I seem to be some kind of outlier. I'm 85, retired 15 years, still buying open reel tapes, vinyl, and SACDs/CDs, still investing in new gear (most recently an Oppo 105 with ModWright tube mods), currently comparing balanced interconnects between this unit and my Aesthetix Calypso linestage. Twenty-nine tubes in the system and I have massive quantities of records, tapes, CDs/SACDs and even 78s. Yeah, I can afford this and and am extremely grateful that I can. Downsides: my hearing sucks and my heavy lifting days are long gone. Upsides: plenty of time to indulge all this and my interest hasn't flagged in the slightest. Another major upside is having a group of audiobuddies of like mind who visit frequently (as I do them) and a wife who encourages all this nonsense.
Dopogue,
Glad to know you and I'm sure many others who in the retirement years, continue to be active in our hobby!

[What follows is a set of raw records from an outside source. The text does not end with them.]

Simulation summary

Compound; Symmetry; Theory; Remark; Net magnetic moment [μB/atom]
T2-Ta5SiB2; -; PBE; -; 0.0
BaTaO2N; Pmc21; PBE; -; 0.0
Ba2FeO4; P21/c; r2SCAN+U; -; 0.0
SrLaCu2O4; I4/mmm, tetragonal; PBE; -; 0.0
BaNb2(CN)8; P422, tetragonal; PBEsol; -; 0.0
Zr5Al3O; P6_3/mcm, hexagonal; r2SCAN; -; 0.0
Ca(OH)2 (calcium dihydroxide); Pmn2_1, orthorhombic; r2SCAN+D3; -; 0.0
Zn2SiSe4; I-42m, tetragonal; HSEsol; -; 0.0
Sm2CoMnO6; P2_1/c, monoclinic; r2SCAN+U; 4f moments left out; 0.6
CsMg3HgBi3; Pmm2, orthorhombic; r2SCAN+rVV10; -; 0.0
ThMgAl; Imma, orthorhombic; r2SCAN; -; 0.0
Ba2Mn2NiSb4; P4mm, tetragonal; PBE; -; 0.0
Ir3Se2Br5; P3, trigonal; r2SCAN+D4; -; 0.0
TaPtSi; P-62m, hexagonal; PBE; -; 0.0
Lu2O3 (lutetium sesquioxide); R-3c, rhombohedral; HSE06; -; 0.0
TiV2GeB4; P-6m2, hexagonal; r2SCAN; -; 0.0
MnReBr6; Imm2, orthorhombic; r2SCAN+U+rVV10; -; 0.0
Rb2KWO3F3; Fmm2, orthorhombic; r2SCAN; -; 0.0
Be3Cd2Si5P10; C2, monoclinic; PBE; -; 0.0
AgTe3; P21/c; r2SCAN; -; 0.0
K2PtCl6-type dirubidium hexafluoromanganate; -; PBE; -; 0.0
CaRu2O6; P-31m, trigonal; r2SCAN; -; 0.0
rhombohedral perovskite cesium tribromogermanate; -; HSE06+D3; -; 0.0
GdMg2Pd; Cmcm, orthorhombic; PBE; -; 0.0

Dopogue: I was in the operations control room today at work. We were discussing playback media formats including vinyl, 8 track, cassette, etc.
Several youngsters (25-35 YO) had never even heard of open-reel tape recorders!
I must say, it felt a little like the Twilight Zone.

I'm glad to hear you're still interested in music and audio.
I'm 62 and still have adequate hearing (thank the Lord).
Audio has certainly come a long way since the 50's and I'm glad to be a part of it!
I'm retired and I have been spending more time with my systems than ever. I finally have the time to tweak and play music. I tried downsizing once and it just didn't work out, I still want to improve my system(s). Working made being an audiophile possible but retiring gave me the time to enjoy it.